There’s a fundamental reason for this: in-place updating is information-lossy and therefore irreversible. For fear of sounding too vague or too broad, I’ll say there’s a link between increased entropy of the storage system and its (diminishing) capability to do unlimited snapshots.And the bottom line is, there’s a fault line, largely unnoticed and unacknowledged, with storages that do in-place updating and those that don’t – on each side of the widening divide. With ardent believers on both sides.
What’s better for (and with) SSDs, performance and durability-wise?
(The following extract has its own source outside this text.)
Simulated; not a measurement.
{"material": "amorphous SiO₂/largely crystalline HfO₂ with an oxide layer of 75% Tl and 25% Al", "family": "dipole layers between amorphous silica and largely crystalline hafnia", "design": {"dopant": "Al", "codopant": "Tl", "share": 75}, "added_cations_1e14_per_cm2": {"Al": 1.81, "Tl": 5.44}, "method": "Learned potentials made this structure. NEP89 quenched the two films, and PET-MAD relaxed them, and then, with every mass set to 25 u, melted the middle of the stack at 5000 K, held it at 3200 K for 4.5 ps, cooled it to 1400 K in 9 ps and then to 100 K, and relaxed it. r²SCAN at 500 eV (PAW, Γ point, dipole correction) then relaxed it for up to 12 steps, towards 0.12 eV/Å. Atoms tagged 0 stayed where the potentials put them, and those tagged 2 moved as one body. The undoped stacks' and crystalline oxides' values were calculated beforehand in the DFT code, with the same PAW files. A threshold shift is the vacuum step of a blank, which is the same stack with a layer of HfO₂, less this stack's.", "check_against_measurements": "This method missed its check: for six elements, differences between mean shifts were 0.32 V off, where 0.25 was allowed and predicting no change gives 0.44. That supports a large change's direction, and not its size. The other quantities are unchecked. Measured with Al alone, in other stacks: +40 mV for each 10¹⁴/cm² (Suarez-Segovia et al., IEEE Electron Device Letters), and +0.12 V for 0.56 nm of its oxide (Zheng et al., IEEE Transactions on Electron Devices, 2022). No measured shift was compared for Tl.", "limits": "There is no silicon channel, gate metal or fixed charge, and the layer was put at the interface by hand. The potentials have no explicit long-range electrostatics. PET-MAD's energies favour large dipoles more than r²SCAN's do, so it probably exaggerates differences between layers. The slab's free faces can set its gap. The melt's height is fixed by an assumed volume for each oxide, which the added thickness mostly repeats.", "note": "This is one small glass. Its step scatters from glass to glass by 0.6 to 1.2 V, depending on the layer, so only the mean of many is a prediction. A state's shares are as the DFT code divides it among the atoms, and another division would give other shares.", "zero_of_the_shifts": "The blank only adds HfO₂ to HfO₂, which should shift nothing, yet its vacuum step lies 0.26 ± 0.05 V from that of the stack with no layer, for an unknown cause. So the zero of these shifts is unsure by about that much, and those from the blank were mostly more negative than the measured ones.", "threshold_shift_of_all_cells_V": {"mean": -1.077, "standard_error": 0.091, "cells": 123, "mean_from_the_stack_with_no_layer": -0.815}, "r2SCAN": {"vacuum_step_hafnia_less_silica_eV": -1.251, "slab_gap_eV": 3.226, "highest_filled_state_shares": {"Si": 0.02, "O": 0.57, "Hf": 0.02, "Tl": 0.39, "Al": 0.0}, "lowest_empty_state_shares": {"Si": 0.01, "O": 0.31, "Hf": 0.04, "Tl": 0.64, "Al": 0.0}, "threshold_shift_V": -1.151, "largest_force_left_eV_per_angstrom": 0.05, "dopants": {"Al": {"effective_coordination_number": 3.97, "oxygen_bond_angstrom": 1.778, "share_of_its_oxygens_on_Si": 0.5, "share_of_its_oxygens_on_Hf": 0.5}, "Tl": {"effective_coordination_number": 4.15, "oxygen_bond_angstrom": 2.708, "share_of_its_oxygens_on_Si": 0.58, "share_of_its_oxygens_on_Hf": 0.54}}, "Si_O_Si_bridges": 44, "oxygens_on_one_Si": 8, "O_O_bonds": 0}, "structure_from_the_learned_potentials": {"cell_angstrom": [10.5, 10.5, 29.0], "elements": "Si O O O O O Si Si Si O O Si O O O O Si O Si O O Si Si O O O Si O O Si O O Si Si O Si O Si O O Si Si Si O O O O O Si O O O O O O O O O Si O O O Si O Si O Si O O O Si O Hf Hf Hf O O O O O O O O O O O O Hf Hf Hf O O Hf Hf Hf O Hf Hf O Hf Hf O O O O O Hf O O O Hf Hf O Hf O O O Hf O Hf O O O O O O O O Hf O O O O O O Hf Hf Hf O Hf O O O O Tl Tl Tl O O O Al Al Tl Tl O O Tl O", "tags": "11100010111010010101100000010100011110001100100101010010101101101001010122221122211221111112112221212121112211112111221221111222221221212221112211111111111111", "positions_angstrom": [[9.738, 6.112, 10.874], [9.191, 5.011, 9.822], [4.34, 10.139, 9.899], [1.648, 9.165, 5.653], [3.771, 7.743, 5.275], [7.476, 1.032, 5.916], [2.986, 2.581, 12.167], [8.667, 5.42, 8.329], [7.22, 5.074, 15.553], [1.998, 1.322, 12.214], [5.898, 3.976, 10.988], [5.131, 8.196, 6.062], [0.01, 0.084, 12.911], [7.151, 5.95, 8.209], [3.136, 3.356, 7.218], [4.992, 5.297, 13.125], [9.757, 3.975, 6.306], [9.256, 5.855, 12.407], [4.71, 3.02, 7.19], [3.818, 2.39, 10.806], [1.903, 4.33, 9.374], [0.182, 9.459, 6.269], [2.316, 7.725, 5.971], [6.136, 0.165, 7.938], [9.752, 8.157, 5.931], [8.655, 4.036, 7.495], [6.038, 0.501, 6.378], [1.945, 9.515, 11.062], [9.465, 2.635, 5.501], [2.132, 5.01, 10.814], [4.958, 1.707, 6.252], [1.26, 6.576, 5.552], [10.224, 6.617, 6.116], [3.524, 9.068, 10.869], [4.06, 2.625, 13.353], [5.325, 2.62, 10.292], [7.237, 4.669, 18.866], [5.891, 5.716, 7.22], [1.317, 1.88, 8.52], [0.708, 3.971, 7.024], [5.895, 10.388, 9.545], [5.201, 5.383, 11.527], [0.189, 0.71, 8.678], [9.818, 6.382, 7.688], [7.762, 8.086, 12.597], [0.458, 9.828, 7.845], [9.933, 0.17, 5.553], [6.279, 1.272, 10.411], [9.016, 1.282, 6.269], [2.009, 3.914, 12.036], [6.062, 6.858, 6.046], [0.02, 0.535, 10.298], [9.345, 1.273, 7.89], [4.539, 5.926, 8.112], [3.498, 7.75, 9.896], [2.402, 7.455, 7.581], [8.807, 7.411, 10.399], [9.585, 5.311, 5.378], [0.982, 0.2, 11.6], [3.683, 5.479, 10.906], [4.741, 8.423, 7.633], [6.2, 6.609, 11.043], [8.709, 6.992, 13.464], [5.104, 2.772, 8.734], [7.315, 7.808, 11.014], [5.697, 9.625, 5.555], [1.774, 3.389, 8.089], [0.886, 6.086, 10.953], [5.662, 4.224, 6.62], [6.052, 5.828, 16.403], [3.788, 7.325, 8.388], [6.815, 9.166, 10.235], [4.306, 4.47, 23.285], [7.806, 9.722, 23.304], [6.055, 1.805, 22.189], [7.806, 0.69, 21.911], [9.685, 4.218, 19.164], [0.947, 1.726, 17.94], [6.057, 8.428, 23.673], [4.306, 3.216, 21.7], [7.809, 8.471, 21.718], [7.475, 7.29, 18.177], [9.536, 7.35, 16.775], [6.053, 5.617, 23.718], [6.052, 0.371, 23.725], [4.066, 1.864, 17.434], [6.139, 1.998, 19.989], [0.558, 8.215, 19.511], [4.341, 8.587, 19.576], [5.746, 5.926, 18.411], [5.943, 7.2, 20.122], [4.306, 0.689, 21.903], [0.635, 8.233, 15.931], [0.799, 3.058, 19.481], [4.305, 9.724, 23.3], [0.805, 0.69, 21.904], [0.805, 4.471, 23.291], [7.964, 2.889, 19.463], [4.308, 8.469, 21.717], [4.263, 1.442, 19.338], [7.804, 4.469, 23.289], [8.323, 1.67, 17.864], [2.555, 0.374, 23.721], [1.442, 1.879, 15.138], [6.035, 9.729, 19.259], [4.094, 4.94, 18.707], [2.557, 7.059, 22.198], [9.552, 3.178, 23.664], [1.734, 4.141, 17.866], [2.598, 2.225, 20.089], [2.571, 6.091, 18.07], [9.08, 5.907, 18.127], [9.558, 8.43, 23.674], [7.635, 8.624, 19.655], [1.774, 9.497, 14.816], [1.992, 6.779, 16.221], [7.806, 5.945, 21.905], [9.555, 1.808, 22.193], [0.625, 6.436, 18.584], [9.557, 7.061, 22.199], [2.557, 5.618, 23.718], [2.516, 7.417, 19.926], [0.906, 9.194, 17.788], [9.339, 7.208, 20.069], [9.694, 1.863, 20.085], [2.557, 3.178, 23.656], [0.801, 3.217, 21.707], [9.556, 0.373, 23.725], [2.556, 1.807, 22.187], [7.805, 3.218, 21.704], [9.329, 9.652, 19.218], [9.555, 5.618, 23.719], [0.807, 5.942, 21.904], [3.344, 10.226, 19.345], [0.806, 8.468, 21.717], [9.967, 0.448, 17.768], [0.805, 9.724, 23.3], [6.056, 7.06, 22.197], [6.054, 3.176, 23.658], [2.505, 2.763, 16.574], [3.516, 4.111, 15.513], [9.936, 7.682, 14.207], [4.307, 5.943, 21.9], [2.556, 8.43, 23.671], [6.565, 1.469, 16.126], [0.636, 4.827, 14.596], [4.066, 10.306, 14.147], [6.446, 3.786, 14.889], [8.534, 4.776, 16.444], [9.953, 10.394, 15.831], [0.707, 0.371, 14.594], [4.759, 3.96, 14.273], [7.49, 8.483, 16.032], [7.975, 0.324, 12.765], [7.665, 6.195, 14.415], [4.234, 8.859, 12.267], [4.221, 7.2, 14.862], [4.263, 7.437, 17.928]]}, "structure_after_r2SCAN": {"cell_angstrom": [10.5, 10.5, 29.0], "elements": "Si O O O O O Si Si Si O O Si O O O O Si O Si O O Si Si O O O Si O O Si O O Si Si O Si O Si O O Si Si Si O O O O O Si O O O O O O O O O Si O O O Si O Si O Si O O O Si O Hf Hf Hf O O O O O O O O O O O O Hf Hf Hf O O Hf Hf Hf O Hf Hf O Hf Hf O O O O O Hf O O O Hf Hf O Hf O O O Hf O Hf O O O O O O O O Hf O O O O O O Hf Hf Hf O Hf O O O O Tl Tl Tl O O O Al Al Tl Tl O O Tl O", "tags": "11100010111010010101100000010100011110001100100101010010101101101001010122221122211221111112112221212121112211112111221221111222221221212221112211111111111111", "positions_angstrom": [[9.674, 6.146, 10.847], [9.166, 5.008, 9.821], [4.247, 10.167, 9.837], [1.648, 9.165, 5.653], [3.771, 7.743, 5.275], [7.476, 1.032, 5.916], [2.852, 2.592, 12.103], [8.667, 5.42, 8.329], [6.976, 5.057, 15.413], [1.88, 1.325, 12.142], [5.804, 3.973, 11.008], [5.131, 8.196, 6.062], [-0.112, 0.051, 12.852], [7.151, 5.95, 8.209], [3.136, 3.356, 7.218], [4.828, 5.316, 13.105], [9.757, 3.975, 6.306], [9.167, 5.871, 12.362], [4.71, 3.02, 7.19], [3.714, 2.418, 10.755], [1.844, 4.362, 9.347], [0.182, 9.459, 6.269], [2.316, 7.725, 5.971], [6.136, 0.165, 7.938], [9.752, 8.157, 5.931], [8.655, 4.036, 7.495], [6.038, 0.501, 6.378], [1.877, 9.496, 11.053], [9.465, 2.635, 5.501], [2.046, 5.041, 10.784], [4.958, 1.707, 6.252], [1.26, 6.576, 5.552], [10.224, 6.617, 6.116], [3.467, 9.096, 10.838], [3.9, 2.627, 13.308], [5.246, 2.62, 10.3], [6.864, 4.598, 18.672], [5.891, 5.716, 7.22], [1.317, 1.88, 8.52], [0.708, 3.971, 7.024], [5.817, 10.398, 9.528], [5.099, 5.387, 11.517], [0.189, 0.71, 8.678], [9.818, 6.382, 7.688], [7.641, 8.09, 12.53], [0.458, 9.828, 7.845], [9.933, 0.17, 5.553], [6.178, 1.26, 10.44], [9.016, 1.282, 6.269], [1.887, 3.93, 11.985], [6.062, 6.858, 6.046], [-0.044, 0.515, 10.269], [9.345, 1.273, 7.89], [4.539, 5.926, 8.112], [3.487, 7.762, 9.889], [2.402, 7.455, 7.581], [8.716, 7.414, 10.35], [9.585, 5.311, 5.378], [0.891, 0.17, 11.575], [3.597, 5.494, 10.87], [4.741, 8.423, 7.633], [6.107, 6.594, 11.009], [8.536, 6.978, 13.398], [5.104, 2.772, 8.734], [7.212, 7.801, 10.957], [5.697, 9.625, 5.555], [1.774, 3.389, 8.089], [0.82, 6.138, 10.92], [5.662, 4.224, 6.62], [5.771, 5.808, 16.211], [3.788, 7.325, 8.388], [6.716, 9.153, 10.182], [3.92, 4.385, 23.115], [7.42, 9.638, 23.134], [5.67, 1.721, 22.019], [7.42, 0.606, 21.741], [9.303, 4.171, 19.068], [0.577, 1.707, 17.77], [5.672, 8.344, 23.503], [3.921, 3.132, 21.531], [7.424, 8.387, 21.548], [7.103, 7.244, 18.018], [9.217, 7.412, 16.751], [5.668, 5.533, 23.548], [5.667, 0.287, 23.555], [3.731, 1.759, 17.332], [5.774, 1.926, 19.832], [0.172, 8.154, 19.361], [3.953, 8.506, 19.418], [5.397, 5.871, 18.222], [5.567, 7.118, 19.951], [3.92, 0.605, 21.733], [0.358, 8.218, 15.87], [0.428, 3.009, 19.327], [3.919, 9.64, 23.13], [0.42, 0.606, 21.734], [0.42, 4.387, 23.121], [7.585, 2.839, 19.315], [3.922, 8.385, 21.547], [3.893, 1.323, 19.232], [7.418, 4.385, 23.119], [7.939, 1.631, 17.704], [2.17, 0.29, 23.551], [1.206, 1.883, 15.011], [5.631, 9.672, 19.13], [3.762, 4.86, 18.517], [2.172, 6.975, 22.028], [9.166, 3.093, 23.494], [1.372, 4.098, 17.738], [2.211, 2.128, 19.924], [2.222, 6.022, 17.945], [8.739, 5.876, 18.017], [9.173, 8.346, 23.504], [7.244, 8.57, 19.5], [1.532, 9.49, 14.82], [1.643, 6.708, 16.102], [7.42, 5.861, 21.735], [9.169, 1.724, 22.023], [0.274, 6.366, 18.462], [9.171, 6.976, 22.029], [2.172, 5.534, 23.548], [2.154, 7.325, 19.774], [0.578, 9.2, 17.71], [8.945, 7.144, 19.908], [9.332, 1.776, 19.894], [2.171, 3.094, 23.486], [0.415, 3.133, 21.537], [9.171, 0.289, 23.555], [2.17, 1.722, 22.017], [7.419, 3.134, 21.534], [8.939, 9.582, 19.075], [9.17, 5.534, 23.549], [0.422, 5.858, 21.735], [2.93, 10.126, 19.233], [0.42, 8.384, 21.547], [9.599, 0.432, 17.672], [0.42, 9.64, 23.13], [5.671, 6.976, 22.027], [5.669, 3.092, 23.488], [2.224, 2.732, 16.487], [3.262, 4.082, 15.453], [9.719, 7.688, 14.181], [3.921, 5.858, 21.73], [2.17, 8.346, 23.501], [6.21, 1.444, 16.019], [0.365, 4.726, 14.563], [3.83, 10.351, 14.112], [6.234, 3.737, 14.79], [8.282, 4.775, 16.318], [9.651, 10.427, 15.723], [0.471, 0.356, 14.556], [4.54, 3.974, 14.238], [7.213, 8.471, 15.908], [7.845, 0.312, 12.779], [7.461, 6.151, 14.271], [4.197, 8.928, 12.227], [3.879, 7.232, 14.767], [3.902, 7.373, 17.75]]}, "run_times": ["melt and quench of 2 cells with the learned potential PET-MAD, 64 runs (158 atoms): 2,006 to 5,754 s each on 4 vCPUs (AMD EPYC, Intel Xeon).", "r²SCAN relaxation, 123 runs (158 atoms): 98 to 1,261 s each on 16 vCPUs (AMD EPYC, Intel Xeon).", "HSE06 single point, 4 runs (158 atoms): 378 to 661 s each on 16 vCPUs (AMD EPYC, Intel Xeon)."]}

Take ZFS for instance. ZFS always writes to a new location. SSD controller always writes to a new location. Wouldn’t these two play well together, be in some deeper sense more agreeable? Shouldn’t ZFS, Btrfs, WAFL, and (log-structured) F2FS be more optimal, maybe in a long run, than in-place updaters ext4 and xfs? Couldn’t we observe some definitive but positive effects by stacking up only the purest, the most dedicated non-in-place updaters on top of SSDs, and measuring the results?
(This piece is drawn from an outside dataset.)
[-3.0, 11.21, 11.44], [-1.0, 9.39, 12.27], [-2.99, 3.57, 13.22], [-1.0, 5.38, 14.0], [-1.0, 0.63, 14.21], [-2.99, 7.3, 15.1], [-2.99, 2.0, 15.38], [-1.0, 9.64, 16.1], [-1.0, 4.33, 16.38], [-2.99, 11.0, 17.27], [-2.99, 6.26, 17.48], [-1.0, 8.07, 18.26], [-2.99, 2.25, 19.22], [-1.0, 0.44, 20.0], [-1.0, 5.18, 20.21], [-2.99, 10.15, 21.1], [-2.99, 3.82, 21.38], [-1.0, 7.81, 22.1], [-1.0, 1.49, 22.38], [-2.99, 6.45, 23.27], [-2.99, 11.2, 23.48], [-1.0, 9.39, 24.26], [-2.87, 3.65, 25.2], [-0.85, 5.49, 25.86], [-0.92, 0.65, 26.3], [-2.88, 7.41, 27.08], [-2.86, 2.15, 27.35], [-0.89, 9.87, 28.27], [-0.89, 4.42, 28.38], [-2.92, 11.18, 29.59], [-2.91, 6.27, 29.38], [-0.88, 8.01, 30.21], [-10.98, 2.22, 7.12], [-8.99, 0.53, 7.99], [-8.99, 5.28, 7.94], [-10.98, 10.08, 9.11], [-10.98, 4.04, 9.18], [-8.99, 7.88, 10.1], [-8.98, 1.49, 10.37], [-10.98, 6.42, 11.2], [-10.98, 11.21, 11.44], [-8.98, 9.39, 12.27], [-10.98, 3.57, 13.22], [-8.98, 5.38, 14.0], [-8.98, 0.63, 14.21], [-10.98, 7.3, 15.1], [-10.98, 2.0, 15.38], [-8.98, 9.64, 16.1], [-8.98, 4.33, 16.38], [-10.98, 11.0, 17.27], [-10.98, 6.26, 17.48], [-8.98, 8.07, 18.26], [-10.98, 2.25, 19.22], [-8.98, 0.44, 20.0], [-8.98, 5.18, 20.21], [-10.98, 10.15, 21.1], [-10.98, 3.82, 21.38], [-8.98, 7.81, 22.1], [-8.98, 1.49, 22.38], [-10.98, 6.45, 23.27], [-10.98, 11.2, 23.48], [-8.98, 9.39, 24.26], [-10.88, 3.63, 25.18], [-8.79, 5.52, 25.88], [-8.87, 0.68, 26.31], [-10.86, 7.44, 27.03], [-10.89, 2.11, 27.33], [-8.87, 9.94, 28.28], [-8.88, 4.39, 28.34], [-10.88, 11.19, 29.53], [-10.86, 6.15, 29.23], [-8.84, 8.05, 30.21], [-0.19, 5.32, 43.28], [-0.19, 2.41, 43.28], [-10.67, 3.87, 43.15], [-0.18, 5.32, 41.25], [-0.19, 2.41, 41.25], [-1.69, 3.87, 41.08], [-10.67, 3.87, 39.02], [-0.19, 5.32, 39.06], [-0.19, 2.41, 39.06], [-1.69, 3.86, 36.99], [-0.19, 5.32, 36.92], [-0.19, 2.42, 36.91], [-10.67, 3.87, 34.86], [-0.18, 5.32, 34.82], [-0.2, 2.42, 34.81], [-1.64, 3.89, 32.83], [-10.7, 3.82, 32.87], [-0.19, 11.14, 43.28], [-0.19, 8.23, 43.28], [-10.67, 9.69, 43.15], [-0.18, 11.13, 41.25], [-0.19, 8.23, 41.25], [-1.69, 9.69, 41.08], [-10.67, 9.68, 39.02], [-0.19, 11.14, 39.06], [-0.19,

This is BIG. Those questions are complex, existential, and outside the scope (i.e., command a lot more examination). For starters though, one specific and closely related topic would be: recycling of flash memory pages.Recycling of flash memory pages – let’s take a look:
Read/write Page, erase Block
NAND flash was first introduced into the 1980s’ consumer market. The very first 20MB SSD was separately sold for $1000 (i.e., $50K/GB) and shipped in the 1990s.
The thing to remember about any solid-state device is that, as far as the device itself is concerned, reads and writes are done in multiples of pages, erases – in units called erase blocks (or simply, blocks). A block of flash storage in turn contains fixed number of same-size pages.
Those are fundamental facts that were true back in the early days and will remain true until the very last NAND chip gets used, burned and discarded. Until and unless, though, notice (and file away) the 3rd added primitive: erase-block or, simply, erase.
The size of a NAND page and number of pages in a block fluctuate from vendor to vendor and from model to model, with a tendency to double and quadruple in correlation with (growing) usable capacity of the device in question. SSD vendors do not like to disclose page and block sizes, or any configuration details beyond the most basic ones. On the other hand, vendors are definitely and resolutely averse to disclosing the secret embedded “sauce”: the flash translation layer. FTL is the SSD controller-resident firmware that makes SSD look like a conventional magnetic drive (aka hard drive), albeit with no moving parts.
To accomplish this transformation, FTL continuously remaps flash memory pages, balances writes, keeps bad blocks separated from good ones, un-disturbs reads and corrects errors. It is the FTL that executes the erase-block primitive – when the timing is right.
One updating sequence
Garbage collection, wear leveling, dealing with write amplification and at all times protecting user data – the list of FTL functions goes on and on. For any reasonable person, this list alone would immediately raise a big flashing-red sign, with not-in-sync warning written all over it. Indeed, host-based storage software and FTL execute their respective logics not exactly in-sync. Very far from what one would call a lockstep. These two do not really know what %&^!& the other is doing at any point in time.
First, newly allocated logical block A gets associated with a namesake filesystem object A.
- Assuming size of the A is less or equal one page, the write operation proceeds to write A = x into a fresh SSD page P1.
Next, copy-on-write update of the same object A instantiates a new logical block A”.
- This time a new page P2 gets allocated for the object A by the SSD’s FTL, and is written with the object’s new value ‘y’ (some sticklers will stubbornly insist on calling this type of an update redirect-on-write rather than copy-on-write)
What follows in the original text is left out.